Japan Airlines has just gone into bankruptcy. Joe Sternberg at the WSJ wonders if this is a legacy of Japanese stimulus spending. He’s got a good point – the idea of stimulus is to spend a dollar on any project without worrying if that is a good or bad project.
During the lost decade of the 1990s, airport construction popped up in many stimulus plans. National and local politicians, not to mention the politically powerful construction lobby, wanted to put an airport in every prefecture. And ordinary airports wouldn’t do. Because Japan’s relatively small flat surface area is in such high demand, one airport after another was built on reclaimed land in the middle of the ocean at enormous expense. Despite periodic public fulminations about out-of-control costs, in practice “expensive” seemed to be viewed as a net positive.
Boosters touted airports as creators of short-term construction jobs and longer-term boons to their areas. This airport binge has continued right up to today. Japan’s 98th airport opened last year: Shizuoka-Mt. Fuji, roughly 50 miles from the famous mountain. California, with a larger land area, has around one-third as many airports in regular commercial service, with another 35 or so “reliever airports” to handle business jets and general aviation.
Japan’s strategy hasn’t worked for the airlines or the airports. Those half-empty JAL flights helped push the carrier to bankruptcy.

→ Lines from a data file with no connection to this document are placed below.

Calculated properties

When the reaction SiH3CH3(g) → SiH3* + CH3* (dissociative adsorption) at two neighbouring rebonded atoms at a step's foot (bare Si and bare Si) on otherwise hydrogen-terminated Si(001) 2x1 surface with rebonded SB-type steps (A = 4.73 nm² per surface cell) is calculated with HSE06-D3(BJ)//r2SCAN+rVV10 (remark: not checked against measurements), the adsorption energy prior to reaction, negative for binding is -0.44 eV and the E_rxn (product vs. separated reactants) is -2.67 eV.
DFT-HSE06 run on HfMnFeP₂ (F222, orthorhombic) finished: density of states within about 0.4 eV of the Fermi level = 0.274 states/eV per atom, highest zone-centre vibration of the computed cell = 502.2 cm⁻¹
HSEsol run on HfZr₂TiN₄ (P6̄m2, hexagonal) finished: theoretical band gap = 0.0 eV
DFT-r2SCAN run on ScGaZnO₄ (R3m, rhombohedral) finished: volume = 11 Å³/atom
LC-ωPBE run on AgHg₂BSe₄ (I4̄, tetragonal), ε_biax = +1.6% in the (001) plane finished: theoretical smallest direct gap = 4.949 eV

They also translate to less revenue for airports.
To my mind there are two take-home messages.
For everyone else, there’s a lesson here about the costs of Keynesian stimulus. While political debates on infrastructure spending so often focus on how much government will have to pay for a project today, businesses can end up stuck paying the price for inefficient infrastructure tomorrow—and the day after. It was just JAL’s bad luck to have to work with or around Japan’s airport Keynesianism.
The second message being the more interesting.
Meanwhile, one irony is that while Tokyo was busy dotting the countryside with “airports to nowhere,” it lagged on beefing up air-transport infrastructure at places that actually need it. A third runway at Narita, the country’s main international gateway, remains mired in political wrangling.
Stimulus packages don’t just crowd-out the private sector, they can also crowd-out otherwise legitimate infrastructure spending that needs to be undertaken. We saw this in Australia last year where the government were so busy building (new) school halls that they neglected or delayed building proper schools and classroom upgrades.